PROBLEM: Repeat the entries that follow, exactly as they are written.

Stored items:
● ● ● ● ● ● ●
{"formula": "AgAu", "sg": "P4/nmm", "xc": "PBEsol", "electron-phonon resistivity at 300 K [μΩ-cm]": 2}
{"formula": "LaAg2InO4", "sg": "P-3m1", "xc": "B3PW91", "calculated smallest direct gap [eV]": 2.931}
{"formula": "BaCaScTaO6", "sg": "F-43m", "xc": "r2SCAN", "enthalpy of formation [eV atom⁻¹]": -3.4}
{"formula": "PbLaO2F", "sg": "P21/m", "xc": "SevenNet-0 (machine-learned potential)", "volume per atom [A^3/atom]": 20}
{"formula": "TiSnTe", "sg": "P4/nmm", "case": "on the lattice of ZrSnTe", "xc": "rSCAN", "calculated electronic band gap [eV]": 0.0}
{"formula": "ordered CdS0.2Te0.8", "sg": "I-4m2", "xc": "r2SCAN", "arithmetic mean of the Voigt and Reuss shear moduli [GPa]": 14.36, "E_Hill [GPa]": 38.85, "elastic modulus C11 [GPa]": 68.68, "elastic modulus C12 [GPa]": 26.86, "elastic modulus C13 [GPa]": 37.95}
{"formula": "BiSeCl", "sg": "P3m1", "xc": "HSE06+D3", "crystallographic density Dx [g/cc]": 5.881, "nearest-neighbor distance averaged over all atoms [Å]": 2.857, "lattice parameter along the a axis [Å]": 4.098, "unit cell dimension c [Å]": 6.278, "avg. NN distance at the Bi site (6 neighbors) [Å]": 2.874}
{"formula": "Ba2GaAl7", "sg": "P-4m2", "xc": "HSE06", "volume per atom [A^3/atom]": 23}
{"formula": "GaSb3Se4Te2", "sg": "R3m", "case": "+0.8% biaxial strain in the (0001) plane", "xc": "r²SCAN+rVV10", "strain perpendicular to the (0001) plane [%]": -0.880}
{"formula": "Sr2BiH2", "sg": "I4/mmm", "xc": "SevenNet-0 (machine-learned potential)", "remark": "doubtful: it relaxed to a cell whose proportions differ from the given one's by over 8%", "arithmetic mean of the Voigt and Reuss shear moduli [GPa]": 17.45, "E_Hill [GPa]": 44.44, "elastic modulus C11 [GPa]": 56.59, "elastic modulus C12 [GPa]": 28.22, "elastic modulus C13 [GPa]": 21.84, "elastic modulus C33 [GPa]": 42.41}
{"formula": "V2PdN", "sg": "P63/mmc", "xc": "PBEsol", "remark": "without LO-TO splitting", "top zone-centre optical mode [cm⁻¹]": 661}
{"formula": "VMoO2", "sg": "R-3m", "xc": "PBEsol", "enthalpy of formation [eV atom⁻¹]": -1.6}
{"formula": "Na3AuO", "sg": "Pm-3m", "case": "(001) in-plane biaxial strain of +3%", "xc": "HSE06", "calculated electronic band gap [eV]": 1.8}
{"formula": "GaB2N2P", "sg": "I-4m2", "xc": "PBE0", "calculated electronic band gap [eV]": 2.7}
{"formula": "ScKTe2", "sg": "R3m", "xc": "SevenNet-0 (machine-learned potential)", "enthalpy of formation [eV atom⁻¹]": -1.2}
{"formula": "Cd3Sn3S2Se4", "sg": "P-3m1", "xc": "MS-B86bl", "remark": "doubtful: it includes the strain energy of another functional's geometry", "enthalpy of formation [eV atom⁻¹]": -0.4}
{"formula": "TaCoAl5", "sg": "P4/mmm", "xc": "r2SCAN", "lattice parameter along the a axis [Å]": 4.041, "unit cell dimension c [Å]": 6.493, "crystallographic density Dx [g/cc]": 5.871, "nearest-neighbor distance averaged over all atoms [Å]": 2.517}
{"formula": "K2Li3I5", "sg": "C2/m", "xc": "MACE-MPA-0 (machine-learned potential)", "volume per atom [A^3/atom]": 36}
{"formula": "Sc2CF2", "sg": "P-3m1", "xc": "PBEsol", "compression modulus [GPa]": 52}
{"formula": "RhPt2Mg3", "sg": "P4/mmm", "xc": "rVV10", "electronic density of states near the Fermi level (within about 0.2 eV) [states/eV per atom]": 0.287}
{"formula": "MgZnO2", "sg": "R3m", "case": "+1% biaxial strain in the (0001) plane", "xc": "PBEsol", "remark": "without LO-TO splitting", "top zone-centre optical mode [cm⁻¹]": 535}
{"formula": "Cd3Pt6CoNi2", "sg": "C2/m", "xc": "MACE-MPA-0 (machine-learned potential)", "lowest zone-center optical phonon frequency (negative if imaginary) [cm⁻¹]": 36.23}
{"formula": "AlN", "sg": "Fm-3m", "case": "-0.5% biaxial strain in the (001) plane", "xc": "PET-OMat-S (machine-learned potential)", "volume per atom [A^3/atom]": 8, "experiment": "unstrained AlN (P63mc): volume 10.43 Å³/atom (diffraction)"}
{"formula": "TaPtAl", "sg": "F-43m", "case": "uniaxial strain ε = -3.6% along [110]", "xc": "EAM (force field)", "volume per atom [A^3/atom]": 19}
{"formula": "Ca2AuO2Br", "sg": "R-3m", "xc": "r²SCAN+D3(BJ)", "calculated smallest direct gap [eV]": 3.251}
{"formula": "ScHfZn4", "sg": "P4/mmm", "xc": "SOGGA", "electronic density of states near the Fermi level (within about 0.2 eV) [states/eV per atom]": 0.662}
{"formula": "ordered Mg0.75Hg0.25S", "sg": "P-43m", "xc": "PET-OMAD-S (machine-learned potential)", "arithmetic mean of the Voigt and Reuss shear moduli [GPa]": 16.52, "E_Hill [GPa]": 45.18, "elastic modulus C11 [GPa]": 69.43, "elastic modulus C12 [GPa]": 50.70, "elastic modulus C44 [GPa]": 24.14, "VRH Poisson's ratio": 0.368}
{"formula": "Rh4Sn3Pb5", "sg": "P-43m", "xc": "LAK", "remark": "doubtful", "mixing enthalpy with respect to Fm-3m RhSn2 and Fm-3m RhPb2 [meV per atom]": 32.41}
{"formula": "ordered CdSe0.625Te0.375", "sg": "P3m1", "xc": "PBEsol", "volume per atom [A^3/atom]": 30}
{"formula": "NaCl-type InAs", "xc": "GFN1-xTB (tight binding)", "volume per atom [A^3/atom]": 20, "experiment": "InAs (F-43m): volume 27.79 Å³/atom (diffraction)"}
{"formula": "Pb3S2I2", "sg": "C2/m", "xc": "RPA@r²SCAN", "enthalpy of formation [eV atom⁻¹]": -0.8}
{"formula": "ordered YTe0.5S0.5", "sg": "R-3m", "xc": "PBEsol", "elastic modulus C13 [GPa]": 60.27, "elastic modulus C33 [GPa]": 130.9, "elastic modulus C44 [GPa]": 63.18, "ħω_p (directional average) [eV]": 2.445, "free-carrier plasma energy in the ab plane [eV]": 2.837, "(ρλ)_avg over directions [10⁻¹⁶ Ω m²]": 39.26}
● ● ● ● ● ● ●
RESULT:
{"formula": "AgAu", "sg": "P4/nmm", "xc": "PBEsol", "electron-phonon resistivity at 300 K [μΩ-cm]": 2}
{"formula": "LaAg2InO4", "sg": "P-3m1", "xc": "B3PW91", "calculated smallest direct gap [eV]": 2.931}
{"formula": "BaCaScTaO6", "sg": "F-43m", "xc": "r2SCAN", "enthalpy of formation [eV atom⁻¹]": -3.4}
{"formula": "PbLaO2F", "sg": "P21/m", "xc": "SevenNet-0 (machine-learned potential)", "volume per atom [A^3/atom]": 20}
{"formula": "TiSnTe", "sg": "P4/nmm", "case": "on the lattice of ZrSnTe", "xc": "rSCAN", "calculated electronic band gap [eV]": 0.0}
{"formula": "ordered CdS0.2Te0.8", "sg": "I-4m2", "xc": "r2SCAN", "arithmetic mean of the Voigt and Reuss shear moduli [GPa]": 14.36, "E_Hill [GPa]": 38.85, "elastic modulus C11 [GPa]": 68.68, "elastic modulus C12 [GPa]": 26.86, "elastic modulus C13 [GPa]": 37.95}
{"formula": "BiSeCl", "sg": "P3m1", "xc": "HSE06+D3", "crystallographic density Dx [g/cc]": 5.881, "nearest-neighbor distance averaged over all atoms [Å]": 2.857, "lattice parameter along the a axis [Å]": 4.098, "unit cell dimension c [Å]": 6.278, "avg. NN distance at the Bi site (6 neighbors) [Å]": 2.874}
{"formula": "Ba2GaAl7", "sg": "P-4m2", "xc": "HSE06", "volume per atom [A^3/atom]": 23}
{"formula": "GaSb3Se4Te2", "sg": "R3m", "case": "+0.8% biaxial strain in the (0001) plane", "xc": "r²SCAN+rVV10", "strain perpendicular to the (0001) plane [%]": -0.880}
{"formula": "Sr2BiH2", "sg": "I4/mmm", "xc": "SevenNet-0 (machine-learned potential)", "remark": "doubtful: it relaxed to a cell whose proportions differ from the given one's by over 8%", "arithmetic mean of the Voigt and Reuss shear moduli [GPa]": 17.45, "E_Hill [GPa]": 44.44, "elastic modulus C11 [GPa]": 56.59, "elastic modulus C12 [GPa]": 28.22, "elastic modulus C13 [GPa]": 21.84, "elastic modulus C33 [GPa]": 42.41}
{"formula": "V2PdN", "sg": "P63/mmc", "xc": "PBEsol", "remark": "without LO-TO splitting", "top zone-centre optical mode [cm⁻¹]": 661}
{"formula": "VMoO2", "sg": "R-3m", "xc": "PBEsol", "enthalpy of formation [eV atom⁻¹]": -1.6}
{"formula": "Na3AuO", "sg": "Pm-3m", "case": "(001) in-plane biaxial strain of +3%", "xc": "HSE06", "calculated electronic band gap [eV]": 1.8}
{"formula": "GaB2N2P", "sg": "I-4m2", "xc": "PBE0", "calculated electronic band gap [eV]": 2.7}
{"formula": "ScKTe2", "sg": "R3m", "xc": "SevenNet-0 (machine-learned potential)", "enthalpy of formation [eV atom⁻¹]": -1.2}
{"formula": "Cd3Sn3S2Se4", "sg": "P-3m1", "xc": "MS-B86bl", "remark": "doubtful: it includes the strain energy of another functional's geometry", "enthalpy of formation [eV atom⁻¹]": -0.4}
{"formula": "TaCoAl5", "sg": "P4/mmm", "xc": "r2SCAN", "lattice parameter along the a axis [Å]": 4.041, "unit cell dimension c [Å]": 6.493, "crystallographic density Dx [g/cc]": 5.871, "nearest-neighbor distance averaged over all atoms [Å]": 2.517}
{"formula": "K2Li3I5", "sg": "C2/m", "xc": "MACE-MPA-0 (machine-learned potential)", "volume per atom [A^3/atom]": 36}
{"formula": "Sc2CF2", "sg": "P-3m1", "xc": "PBEsol", "compression modulus [GPa]": 52}
{"formula": "RhPt2Mg3", "sg": "P4/mmm", "xc": "rVV10", "electronic density of states near the Fermi level (within about 0.2 eV) [states/eV per atom]": 0.287}
{"formula": "MgZnO2", "sg": "R3m", "case": "+1% biaxial strain in the (0001) plane", "xc": "PBEsol", "remark": "without LO-TO splitting", "top zone-centre optical mode [cm⁻¹]": 535}
{"formula": "Cd3Pt6CoNi2", "sg": "C2/m", "xc": "MACE-MPA-0 (machine-learned potential)", "lowest zone-center optical phonon frequency (negative if imaginary) [cm⁻¹]": 36.23}
{"formula": "AlN", "sg": "Fm-3m", "case": "-0.5% biaxial strain in the (001) plane", "xc": "PET-OMat-S (machine-learned potential)", "volume per atom [A^3/atom]": 8, "experiment": "unstrained AlN (P63mc): volume 10.43 Å³/atom (diffraction)"}
{"formula": "TaPtAl", "sg": "F-43m", "case": "uniaxial strain ε = -3.6% along [110]", "xc": "EAM (force field)", "volume per atom [A^3/atom]": 19}
{"formula": "Ca2AuO2Br", "sg": "R-3m", "xc": "r²SCAN+D3(BJ)", "calculated smallest direct gap [eV]": 3.251}
{"formula": "ScHfZn4", "sg": "P4/mmm", "xc": "SOGGA", "electronic density of states near the Fermi level (within about 0.2 eV) [states/eV per atom]": 0.662}
{"formula": "ordered Mg0.75Hg0.25S", "sg": "P-43m", "xc": "PET-OMAD-S (machine-learned potential)", "arithmetic mean of the Voigt and Reuss shear moduli [GPa]": 16.52, "E_Hill [GPa]": 45.18, "elastic modulus C11 [GPa]": 69.43, "elastic modulus C12 [GPa]": 50.70, "elastic modulus C44 [GPa]": 24.14, "VRH Poisson's ratio": 0.368}
{"formula": "Rh4Sn3Pb5", "sg": "P-43m", "xc": "LAK", "remark": "doubtful", "mixing enthalpy with respect to Fm-3m RhSn2 and Fm-3m RhPb2 [meV per atom]": 32.41}
{"formula": "ordered CdSe0.625Te0.375", "sg": "P3m1", "xc": "PBEsol", "volume per atom [A^3/atom]": 30}
{"formula": "NaCl-type InAs", "xc": "GFN1-xTB (tight binding)", "volume per atom [A^3/atom]": 20, "experiment": "InAs (F-43m): volume 27.79 Å³/atom (diffraction)"}
{"formula": "Pb3S2I2", "sg": "C2/m", "xc": "RPA@r²SCAN", "enthalpy of formation [eV atom⁻¹]": -0.8}
{"formula": "ordered YTe0.5S0.5", "sg": "R-3m", "xc": "PBEsol", "elastic modulus C13 [GPa]": 60.27, "elastic modulus C33 [GPa]": 130.9, "elastic modulus C44 [GPa]": 63.18, "ħω_p (directional average) [eV]": 2.445, "free-carrier plasma energy in the ab plane [eV]": 2.837, "(ρλ)_avg over directions [10⁻¹⁶ Ω m²]": 39.26}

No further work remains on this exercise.